Large charities should follow NCVO's example and become more transparent about executive pay, writes Andrew Hind.
In pushing for greater transparency on charity senior executive pay over the last 12 months, the National Council for Voluntary Organisations (NCVO) has shown admirable leadership.
First, last April, its inquiry panel produced a hard-hitting report recommending that charities with audited accounts should publish a remuneration statement explaining their pay strategy, and stating the individual remuneration of their highest-paid staff by position and name.
The panel said it believed that “giving trustees the tools and confidence to agree and explain the pay of their senior staff will improve public understanding and confidence in charities”.
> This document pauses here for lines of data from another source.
Simulation summary

Pb3SnS3Se (R3m) by PBEsol -> energy of formation -0.52 eV/atom
ordered Cd<sub>0.25</sub>Mg<sub>0.75</sub>Te (Pmm2, No. 25) by HSE06 -> calculated smallest direct gap 2.711 eV, median energy of the optical transitions 5.698 eV; vs lab value: Cd0.25Mg0.75Te (alloy, F-43m): band gap 2.8 eV (film)
BeCd3SeTe3 (Amm2) by r2SCAN -> mean electron mass 0.12 m_e
sphalerite-type CdSe, biaxially strained by +0.8% in the (110) plane by HSE06 -> calculated smallest direct gap 1.426 eV, hole mass (harmonic mean over directions) 0.283 m_e, energy relative to the unstrained cell 0.812 meV/atom, mean in-plane stress, positive in tension 0.637 GPa; vs lab value: unstrained CdSe (P63mc): hole mass 0.6 m_e; unstrained CdSe (sphalerite, F-43m): band gap 1.7 eV (300 K, direct)
Cd2GeSe4 (Aem2) by PBEsol (remark: doubtful: it relaxed to a cell whose proportions differ from the given one's by over 8%) -> calculated band gap 0.00 eV
V<sub>2</sub>O<sub>5</sub> (Pbam, No. 55), [010], [001] shear strain component = +4.5% by HSE06 -> calculated band gap 2.51 eV; vs lab value: unstrained V2O5 (Pmmn): band gap 2.23 eV
Ga<sub>4</sub>NPAs<sub>2</sub> (P-4m2, No. 115) by BEEF-vdW -> shear modulus (Hill average) 47.16 GPa, Young's modulus (Hill average) 117.0 GPa, elastic constant C11 144.1 GPa, elastic constant C12 31.36 GPa, elastic constant C13 50.92 GPa, elastic constant C33 120.1 GPa
Sr<sub>2</sub>YScCu<sub>4</sub>Zn<sub>4</sub> (C2/m, No. 12) by PBEsol -> energy of formation -0.22 eV/atom
Lu<sub>2</sub>NbVO<sub>8</sub> (C2, No. 5) by HSE06 -> onset of strong absorption (10 per μm) 4.602 eV, reflectance at 589 nm 15.56 %, refractive index at 589 nm 2.303, extinction coefficient at 589 nm 0.000, refractive index at 193 nm 2.845, extinction coefficient at 193 nm 1.033
Ti2ScN (R-3m), on the lattice of Ti2GaN by MACE-MPA-0 (machine-learned potential) -> shear modulus (Hill average) 58.95 GPa, Young's modulus (Hill average) 162.6 GPa, elastic constant C11 384.9 GPa, elastic constant C12 135.0 GPa, elastic constant C13 169.0 GPa, elastic constant C33 305.2 GPa
BaSe2Te (P-421m) by HSE06 -> volume 30.0 Å³/atom
Cr<sub>3</sub>W<sub>6</sub>Mo<sub>2</sub> (C2/m, No. 12) by PBEsol -> lowest optical phonon at the zone centre (negative if imaginary) 62.98 cm⁻¹
CdPbBiSb (I2<sub>1</sub>2<sub>1</sub>2<sub>1</sub>, No. 24) by r2SCAN -> volume 38.1 Å³/atom
Cs<sub>2</sub>PdH<sub>6</sub> (Fm-3m, No. 225) by WC -> bulk modulus 13 GPa
Mg<sub>3</sub>La<sub>3</sub>Pt<sub>2</sub>Pd (P-62m, No. 189), biaxially strained by -0.5% in the (0001) plane by PBEsol -> volume 22.8 Å³/atom
RbLaAs (Imm2, No. 44) by LDA -> calculated band gap 0.00 eV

To NCVO’s great credit it then had the courage of its convictions and followed its own panel’s advice.
The umbrella body’s annual report and accounts for 2013/14 contains a comprehensive three-page remuneration statement outlining its approach to pay, and listing the remuneration received by each individually-named member of its five-strong senior management team.
It also states the 3.8:1 ratio of the highest earner’s salary (CEO Sir Stuart Etherington, £128,069) to the charity’s median salary (£33,641).
NCVO’s annual report is a model of pay transparency, as is its website where the same details can be found only two clicks away from the home page, via a tab entitled ‘Our finances and pay’.
Writing in Charity Finance this month, about why NCVO has gone down this path, director of public policy Karl Wilding says: “If we would like to be better understood by the public then we will have to start by being open and honest with them.”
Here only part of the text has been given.